Northeastern Section - 50th Annual Meeting (23–25 March 2015)

Paper No. 5
Presentation Time: 9:20 AM

WAS THE EARLY ORDOVICIAN SHELBURNE FALLS ARC BUILT ON GONDWANAN CRUST CLOSE TO LAURENTIA?


KARABINOS, Paul, Dept. Geosciences, Williams College, Williamstown, MA 01267, CROWLEY, James L., Department of Geosciences, Boise State University, Boise, ID 83725 and MACDONALD, Francis A., Department of Earth and Planetary Sciences, Harvard University, 2, Cambridge, MA 02138, pkarabin@williams.edu

Following the Ediacaran breakup of Rodinia, Grenville-derived sediment dominated the rift to drift sediments of the Laurentian margin of western New England. A dramatic change in detrital zircon age distribution coincides with the Rowe Schist-Moretown Fm contact, and provides evidence that this is the Laurentian-Gondwanan suture. Ultramafic lenses are concentrated along this suture in VT and western MA, suggesting that it is a paleo-subduction zone. Structurally above and east of the Moretown Fm are forearc mafic volcanic rocks and sediments of the Hawley Fm.. Both the Moretown and Hawley Fm were intruded by 475 Ma arc-related plutons, the Hallockville Pond Gneiss and Dell Metatrondhjemite, respectively. These intrusive rocks are coeval with the plutonic core rocks of the Shelburne Falls dome; we include the Hallockville Pond Gneiss and the Hawley Fm in the Shelburne Falls arc, which we suggest was built on the Moretown terrane. However, detrital zircon from Hawley Fm metasediments are dramatically different from those in the underlying Moretown Fm, and constrain the timing of collision between Laurentia and the Shelburne Falls arc. Two samples contain Laurentian-derived detrital zircons and suggest that the Shelburne Falls arc was proximal to Laurentia at ca. 475 Ma. One contains Ordovician arc zircons and indicates that deposition was active during or after arc magmatism. The Shelburne Falls arc is dominated by felsic plutonic and volcanic rocks that formed between 475 to 470 Ma, when the Shelburne Falls arc was close to Laurentia. This burst of magmatic activity may have been triggered by the onset of subduction of water-rich Laurentian sediments of the Rowe Schist or slab breakoff. Collision between 480 and 470 Ma is consistent with the oldest Ar cooling ages from Laurentian margin rocks.
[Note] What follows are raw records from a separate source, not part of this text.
Compound & Symmetry & Theory & Result \\
\hline
SrRhAl2 & Cmcm & r²SCAN & V_zz at the Al nucleus 3.52 ×10²¹ V/m²; (V_xx − V_yy)/V_zz at the Al site 0.01; magnitude of e²qQ/h at the Al site 12.5 MHz; frequency of the uppermost Al NQR line 3.74 MHz \\
BaAg₂VSe₃S & #1 & HSE & calculated smallest direct gap 0.10 eV \\
LiFeP2O7 & C2 & r2SCAN+U & avg. Bader vol. (Li) 3.5 Å³; avg. Bader vol. (Fe) 7.5 Å³; avg. Bader vol. (P) 2.7 Å³; avg. Bader vol. (O) 14.3 Å³ \\
Rb₂TeOF₄ & #63 & r²SCAN & n(O 2p) per atom summed over filled states 5.0; centroid of the occupied O 2p PDOS (E_VBM = 0) -0.67 eV; n(F 2p) per atom summed over filled states 5.7; centroid of the occupied F 2p PDOS (E_VBM = 0) -2.89 eV \\
Li₂CdUCl₈ & #10 & r2SCAN+U shifted to the HSE06 gap & refractive index extrapolated to infinite wavelength 1.78; electronic dielectric constant 3.18; index of refraction at 589 nm 1.82; long-wavelength birefringence 0.060; 589 nm birefringence 0.068; Abbe number V_d 32 \\
TiSiAs & #129 & r²SCAN & elastic tensor component C11 272 GPa; elastic tensor component C12 80.0 GPa; elastic tensor component C13 59.3 GPa; elastic tensor component C33 270 GPa; elastic tensor component C44 84.5 GPa; elastic tensor component C66 141 GPa \\
Rb₂Sc₂ZrS₆ & #12 & HSE & calculated smallest direct gap 3.09 eV; calculated band gap with SOC 2.44 eV \\
Mg₂InPaO₆ & #146 & r²SCAN & hole effective mass m_h* in the (001) plane 1.7 m0; hole effective mass along the c axis 2.5 m0 \\
MgAl₂ & #194 & r²SCAN & ρλ product along the least favorable axis 13.8 ×10⁻¹⁶ Ω m² \\
LiCrSnF6 & P312 & r2SCAN+U & avg. Bader vol. (Li) 2.9 Å³; avg. Bader vol. (Cr) 7.5 Å³; avg. Bader vol. (Sn) 19.9 Å³; avg. Bader vol. (F) 14.8 Å³ \\
CaGa6 & P4/mmm & r²SCAN & calculated density 5.46 g/cm3 \\
Ta₃Cu₃N & #227 & r²SCAN & imaginary dielectric function ε_2 (interband only) at 3 eV 13; imaginary dielectric function ε_2 (interband only) at 5 eV 9.0 \\
AlP2O6F & C2/c & r²SCAN & volume per atom 12.4 Å^3/atom \\
Pt₈GaSi₂ & #12 & r²SCAN & mean net atomic charge of Pt from Bader analysis -0.57 e; mean net atomic charge of Ga from Bader analysis 0.96 e; mean net atomic charge of Si from Bader analysis 1.80 e \\
RaSe2 & C2/c & r2SCAN+rVV10 & electron DOS mass m_de 2.4 m0; N_c at 300 K 9.2e+19 cm⁻³; gap to the next-higher conduction band 0.00 eV; m_h* 1.8 m0; density of states effective mass of holes 4.4 m0; effective density of states in the valence band at 300 K 2.3e+20 cm⁻³ \\
ordered RhSn₀.₅Ge₀.₅ & #59 & r²SCAN & closest Rh–Ge contact distance 2.44 Å; closest Rh–Sn contact distance 2.75 Å \\
ZrPdZn & #189 & r²SCAN & ΔE_f -0.60 eV/atom \\
Hf₅Ga & #65 & r²SCAN & optical reflectivity R at 450 nm 50 %; optical reflectivity R at 550 nm 53 %; optical reflectivity R at 633 nm 60 %; optical reflectivity R at 650 nm 61 % \\
C₁₀H₁₂BrNO₄ & #2 & r2SCAN+rVV10 & volume per atom 9.7 Å^3/atom \\
K₂NaCrH₆ & #225 & r²SCAN & avg. Bader vol. (K) 20.2 Å³; avg. Bader vol. (Na) 9.8 Å³; avg. Bader vol. (Cr) 11.3 Å³; avg. Bader vol. (H) 12.0 Å³ \\
Na₅AgO₄ & #12 & r²SCAN & avg. Bader vol. (Na) 9.4 Å³; avg. Bader vol. (Ag) 23.6 Å³; avg. Bader vol. (O) 18.8 Å³ \\
La₆NiRhIn₂ & #2 & r²SCAN & ΔE_f -0.46 eV/atom \\
Co2Ni3 & R-3m & r²SCAN & logarithmic volume derivative of the magnetic moment 0.51; bulk modulus B 222 GPa \\
ZnBe₃Se₄ & #215 & r²SCAN & conduction-band effective mass 0.42 m0 \\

A newly dated 466 Ma rhyolite from the Barnard Volcanic Member was erupted after collision of Laurentia and the Shelburne Falls arc; it may be coeval with slab breakoff of the older east-dipping subducting plate or initiation of younger west-dipping subduction beneath the newly accreted Moretown terrane. This subduction polarity reversal produced a younger Laramide-style phase of the Taconic orogeny responsible for the youngest Ordovician thrusts in the Taconic Range and the Late Ordovician Black River and Trenton Groups basin.